Imagine that you are the CEO of a mass media organization whose Twitter has just been hacked and was now posting 20 spam-filled tweets every second. You’ve just put yourselves in the shoes of Tim Armstrong, CEO of now-Verizon-subsidiary AOL.
The hackers responsible composed these tweets to include links, seemingly from the massive Chinese search engine Baidu, that directed to a fraudulent TMZ article that was actually an advertisement for a weight loss supplement. While this link was possibly intended to generate revenue for the hackers, it certainly generated plenty of amusement.

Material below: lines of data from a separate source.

Predictions of a model fitted to DFT for materials that may not exist (not simulated directly).

| Crystal | Symmetry | Case | Theory | Remark | E_vac − E_VBM [eV] |
|---|---|---|---|---|---|
| BaNiO5Y2 | #71 | (010) surface, from the bulk band edges | ML-r2SCAN+U | - | 5.55 |
| AgAsIn2Te2 | #119 | (100) surface, from the bulk band edges | ML-r2SCAN+rVV10 | - | 4.92 |
| O5Sn2Te | #14 | (001) surface, from the bulk band edges | ML-r2SCAN+U | - | 5.75 |
| As2S3 (arsenic trisulfide) | #12 | (100) surface, from the bulk band edges | ML-r2SCAN+rVV10 | - | 5.53 |
| AlCuP2S6 | #43 | (010) surface, from the bulk band edges | ML-DFT-r2SCAN | - | 6.23 |
| NaGaTe2 | I-42d | (213) surface, from the bulk band edges | ML-r2SCAN+rVV10 | - | 5.25 |
| orthorhombic perovskite GaGdO3 | - | (121) surface, from the bulk band edges | ML-DFT-HSE06 | - | 7.96 |
| KWO3F | P-6 | (10-10) surface, from the bulk band edges | ML-DFT-r2SCAN | - | 7.05 |
| AlS2Tl | #122 | (102) surface, from the bulk band edges | ML-DFT-HSE06 | - | 6.48 |
| GaLiMg3S18SrY8 | #82 | (100) surface, from the bulk band edges | ML-DFT-r2SCAN | - | 5.80 |
| F3O3ReZn | #31 | (010) surface, from the bulk band edges | ML-DFT-HSE06 | - | 9.86 |
| Ca4Fe3O24Si8Zn | #3 | (011) surface, from the bulk band edges | ML-DFT-r2SCAN | - | 4.58 |
| SrO | Fm-3m | (110) surface, from the bulk band edges | ML-DFT-r2SCAN | - | 3.98 |
| KLuMnS3 | Cmcm | (110) surface, from the bulk band edges | ML-DFT-HSE06 | - | 4.95 |
| In2Ge2O7 (indium germanate) | #15 | (110) surface, from the bulk band edges | ML-DFT-HSE06 | - | 8.65 |
| GeH2K3NO3 | #2 | (011) surface, from the bulk band edges | ML-DFT-r2SCAN | - | 3.75 |
| N2SeTe2Y4 | #12 | (10-1) surface, from the bulk band edges | ML-DFT-r2SCAN | - | 4.45 |
| Cu2Hf2O5 | P1 | (001) surface, from the bulk band edges | ML-DFT-r2SCAN | - | 5.20 |
| CrGaO6Ta | #102 | (100) surface, from the bulk band edges | ML-DFT-HSE06 | - | 8.23 |
| Cu15Nb2S20V3 | #111 | (001) surface, from the bulk band edges | ML-DFT-r2SCAN | - | 4.68 |
| K2ZnTe2 | P42/mcm | (100) surface, from the bulk band edges | ML-r2SCAN+rVV10 | - | 4.18 |
| C4HgMnN3OS4 | #119 | (211) surface, from the bulk band edges | ML-DFT-HSE06 | - | 6.86 |
| LuRbS2 | #166 | (10-14) surface, from the bulk band edges | ML-r2SCAN+rVV10 | - | 4.75 |
| CuRbTe2 | #14 | (100) surface, from the bulk band edges | ML-r2SCAN+rVV10 | - | 3.08 |
| O3YZr | #62 | (010) surface, from the bulk band edges | ML-DFT-HSE06 | - | 2.93 |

Many observers tweeted online security advice to the CEO, “thanked” Armstrong for the recommendation, or poked fun at AOL’s precarious financial situation.
However, the first set of observers mentioned here make a good point--the CEO of an online media company should have implemented the security measures that could have potentially stopped this attack, and saved the company quite a bit of face. For example, Andrew Beaujon--senior editor of Washingtonian magazine--tweeted: “Looks like @timarmstrongaol should consider two-factor authentication on his Twitter account!”
Beaujon is absolutely right, too. Two-factor authentication is a simple method of preventing unauthorized and/or maliciously-motivated individuals from accessing online accounts that you (or your business) hold.
Armstrong’s Twitter has since been deactivated, although it is uncertain whether it was by Armstrong or by Twitter itself. Maybe next time he sets up an account, Armstrong will take some of the suggestions that were tweeted, to heart.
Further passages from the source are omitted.